The latest edition of Booz Allen Hamilton’s Global Innovation 1000 was released earlier this month. The list ranks and assesses the world’s 1000 biggest corporate research and development (R&D) investors. The globalization of R&D is the big trend found among this year’s top R&D investors. In fact, the top eighty US R&D spenders invested $80.1 billion overseas (out of total spending of $146 billion). US firms are not alone in this trend, as top European and Japanese R&D spenders also much of their R&D funds overseas. The top 50 European firms deployed roughly 43 percent of funds overseas, while Japanese firms spend 56 percent funds outside of Japan.
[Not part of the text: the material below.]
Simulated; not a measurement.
{"formula": "HfZr2Ge2", "space_group": "P4/mbm", "property": "electric field gradients and quadrupole couplings", "method": {"name": "r²SCAN", "program": "dft", "known_error": "In our tests on 74 crystals, 83 quadrupole couplings of various elements lay typically 10% from the measured ones, and within 25% four times in five, though small ones can be far off."}, "notes": ["The gradients are for atoms at rest. Vzz is the tensor's principal value of largest size. A coupling is the size of eQVzz/h, for the isotope's tabulated quadrupole moment Q (Stone, IAEA, INDC(NDS)-0833, 2021).", "Spin–orbit coupling is left out, which can move the gradients at and beside Hf. In our tests it moved some heavy elements' by next to nothing, and Bi's in Bi₂Se₃ by over half."], "caution": "Some of these results are doubtful; see the notes after them.", "values": {"sites": {"Hf": {"Vzz_1e21_V_per_m2": -2.02, "asymmetry": 0.0, "isotope": "177Hf", "quadrupole_coupling_size_MHz": 164, "highest_NQR_line_MHz": 35.2}, "Zr": {"Vzz_1e21_V_per_m2": 1.12, "asymmetry": 0.37, "isotope": "91Zr", "quadrupole_coupling_size_MHz": 4.76, "highest_NQR_line_MHz": 1.39}, "Ge": {"Vzz_1e21_V_per_m2": 7.16, "asymmetry": 0.11, "Vzz_axis": "at right angles to c (towards a neighbouring Ge)", "isotope": "73Ge", "quadrupole_coupling_size_MHz": 33.9, "highest_NQR_line_MHz": 5.65}}}, "structure": {"cell": {"a": 7.166, "c": 3.75}, "sites": [["Hf", "2a", 0, 0, 0], ["Zr", "4h", 0.17, 0.67, 0.5], ["Ge", "4g", 0.3696, 0.8696, 0]], "relaxed_in": "r²SCAN", "starting_structure": "a calculated one from the Alexandria database"}, "ground_state": {"method": "r²SCAN", "program": "dft", "energy_above_hull_meV_per_atom": 0, "magnetic_order": "none"}, "notes_on_the_results": {"notes": ["Among the atoms of Ge, Vzz lies along 2 different directions.", "By Löwdin's projections, Ge's p orbital along the axis of Vzz holds 0.94 electrons, and the two across it 1.10 each on average. These counts move charge from anions to cations, so they compare only between sites with like neighbours, and to about 0.03 electron. In our tests an imbalance of under 0.2 electron followed the gradient poorly.", "At Hf and Zr, a coarser mesh of k-points may change the gradient by up to a quarter, or by 0.04 × 10²¹ V/m² where it is small."]}, "run_times": {"this_property": ["r²SCAN single point with electric field gradients (10 atoms, 1,920 k-points): 27 s on 16 vCPUs (Intel Xeon).", "r²SCAN single point with electric field gradients (10 atoms, 980 k-points): 36 s on 4 vCPUs (AMD EPYC).", "r²SCAN single point (10 atoms, 448 k-points): 24 s on 4 vCPUs (AMD EPYC).", "Together these used 11 vCPU-minutes."]}}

While the traditional R&D leaders are moving much R&D offshore, the pattern is not simply one of outsourcing to other locations. A wider circulation of R&D is happening, as US, Europe, and Japan invest overseas, but also attract incoming R&D dollars, too. In fact, forty percent of corporate R&D spending in the US is generated from firms headquartered elsewhere. Overall, the Global Innovation 1000 now spend an average of 55 percent of their R&D funds in other countries. The globalization of R&D has now become the norm for the world’s most innovative firms.

The 2008 Global Innovation 1000 is profiled in the Winter 2008 Strategy+Business article, “Beyond Borders: The Global Innovation 1000,” by Barry Jaruzelski and Kevin Dehoff.